#### Excerpted passage
[Novalug] Federal employees - download earnings and leave statement

Omari Norman omari at smileystation.com
Fri May 15 17:00:49 EDT 2009


On Fri, May 15, 2009 at 07:53:12AM -0500, Beartooth wrote:

>> to download them automatically. It uses zsh and curl to download the
>> earnings and leave statements in HTML form.
> 	[...] How widely are you willing to spread your script? I used
> 	to know a whole bunch of computer jocks at the Library of
> 	Congress -- most of whom are probably retired by now, and not
> 	all of whom ever ran linux; but if the script goes beyond
> 	Novalug, there's no telling where it'll stop ....

Hey, spread it 'round...anybody who finds it useful is welcome to it!

This experience has taught me how easy HTTP scripting is, thus
explaining all the spam that goes to HTTP forms and all the captchas.

One person pointed out that I didn't send the script with the first
message...that's just because I needed to change it a bit to remove my
login info from the script, so I wanted to make sure someone was
interested first :) So I'll attach it here.

-- 
Due to some violent content, viewer discretion is advised.
-------------- next part --------------
#!/usr/bin/zsh

# getel
#
# Downloads earnings and leave statements.
#
# This script downloads my earnings and leave statements from the
# USDA National Finance Center's Employee Personal Page. It
# downloads ALL currently available statements into a single
# directory. Then on subsequent runs it will only download
# statements that have not already been downloaded. As files are
# downloaded, emits noise on stderr to show them being downloaded;
# if nothing is downloaded, there is no output.
#
# If you are also paid through NFC, you might find this useful.

#### Exercise requirements
List, in order, the four sentences of the script comment paragraph that begins "This script downloads my earnings" in the mailing list message about earnings and leave statements, leaving out the # signs and line breaks.

#### Material shown
Ni$_3$V$_2$O$_8$ (nickel vanadium oxide) (P2$_1$/c), at 300 K by ML-r²SCAN+U -> isotopically pure lattice thermal conductivity 10.3 W/(m K)
Cd$_2$Ga$_3$P$_3$Se$_2$ (P-42m), at 300 K by ML-r²SCAN+rVV10 -> isotopically pure lattice thermal conductivity 8.1 W/(m K)
Pb$_2$Co(SeO$_3$)$_2$Cl$_2$ (Pnnm), at 300 K by ML-r²SCAN+U -> isotopically pure lattice thermal conductivity 0.82 W/(m K)
SrZnF$_4$ (strontium zinc fluoride) (Cmc2$_1$), at 300 K by ML-r²SCAN+rVV10 -> isotopically pure lattice thermal conductivity 1.46 W/(m K)
P4S5 (P21/m), temperature: 300 by ML-r²SCAN+rVV10 -> mean lattice thermal conductivity with one isotope of each element at 300 K by the Boltzmann equation in r2SCAN 2.01 W/(m K)
In$_2$GaN$_3$ (indium gallium nitride) (C2/c) by ML-r2SCAN -> mean lattice thermal conductivity with one isotope of each element at 300 K by the Boltzmann equation in r2SCAN 19.0 W/(m K)
Ca$_2$ZnS$_3$ (calcium zinc sulfide) (Cmc2$_1$), temperature: 300 by ML-r2SCAN -> mean lattice thermal conductivity with one isotope of each element at 300 K by the Boltzmann equation in r2SCAN 4.2 W/(m K)
BaMg$_3$Cr$_4$O$_{16}$ (barium magnesium chromium oxide) (Cmcm), temperature: 300 by ML-r2SCAN -> mean lattice thermal conductivity with one isotope of each element at 300 K by the Boltzmann equation in r2SCAN 2.13 W/(m K)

Learned estimates of DFT results for real and hypothetical materials (not calculations).

Formula & Space group & Method & D_calc [g cm⁻³] \\
\hline
Zr7N2 & #12 & ML-DFT (r2SCAN) & 6.49 \\
Cs6TaNbO16 & #9 & ML-DFT (r2SCAN) & 4.78 \\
Estimates, from a fitted model

# ML-estimated elastic constant C11 [GPa]
TiMnIr = 290
CeAl2Fe2 = 146
Ni0.5Cr0.5 (Fm-3m) = 285
MoTaB = 514
Co3.77Mn0.23 = 245
TiSe0.8S1.2 = 127
Rb3CdI5 = 20.0
F = 6.3
Al0.8Fe5.47Co0.85W0.88 = 263
CrCoCu = 239
Co5Ge3 = 278
Er2Ti2S7 = 134
CrCoIr = 400
Rb3NaCr2O8 = 56
Nd6S11 = 129
Fe0.93Ta0.07 = 226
ScIn$_{2}$PSe$_{2}$ (I-4m2) was studied in ML-r2SCAN+rVV10, quasi-harmonic to first order, where its r2SCAN-calculated average linear thermal expansivity at T = 300 K equals 7 10⁻⁶/K.

Within ML-r2SCAN+rVV10, tetragonal AlGaAs$_{2}$ (100) [zincblende (110)]/cubic YZn (100) (remark: this method failed a lab check) is found to have a work of separation (WoS) of 2.2 J/m².

Within ML-r2SCAN with HSE06's shift, glassy Ge$_{0.1}$Si$_{0.4}$S$_{0.5}$ (remark: a learned potential made the glass; this method failed a lab check) is found to have an estimated optical gap E$_{opt}$ from Tauc extrapolation of 2.0 eV.

Nb$_{4}$Ge$_{3}$H$_{4}$PbSe$_{20}$ (P2$_{1}$/c) was studied in ML-r2SCAN meta-GGA, where its electron band mass equals 1.7 mₑ.

Within ML-r2SCAN+rVV10, tetragonal Ba$_{4}$Sb$_{2}$O (001)/hexagonal Si$_{3}$N$_{4}$ (10-10) (remark: this method failed a lab check) is found to have a work of separation (WoS) of 1.7 J/m².

Within ML-r2SCAN meta-GGA, Ca$_{3}$Cu on top of a-ZrO$_{2}$ (remark: a learned potential made the glass; this method failed a lab check) is found to have a Φ$_{m}$,eff of 3.6 eV.

glassy Te$_{54}$Se$_{26}$Ga$_{20}$ was studied in ML-r2SCAN+rVV10 (remark: a learned potential made the glass), where its gravimetric density equals 5.3 g/cc.

the YScO$_{3}$/KNb$_{0.5}$Sb$_{0.5}$O$_{3}$ heterojunction, (001) orientation, at the in-plane lattice constant of AgNbO$_{3}$ was studied in an ML model of a dielectric-dependent hybrid+SOC (remark: this method failed a lab check), where its valence band offset (YScO$_{3}$ relative to KNb$_{0.5}$Sb$_{0.5}$O$_{3}$) equals 0.4 eV.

#### Worked solution
- This script downloads my earnings and leave statements from the USDA National Finance Center's Employee Personal Page.
- It downloads ALL currently available statements into a single directory.
- Then on subsequent runs it will only download statements that have not already been downloaded.
- As files are downloaded, emits noise on stderr to show them being downloaded; if nothing is downloaded, there is no output.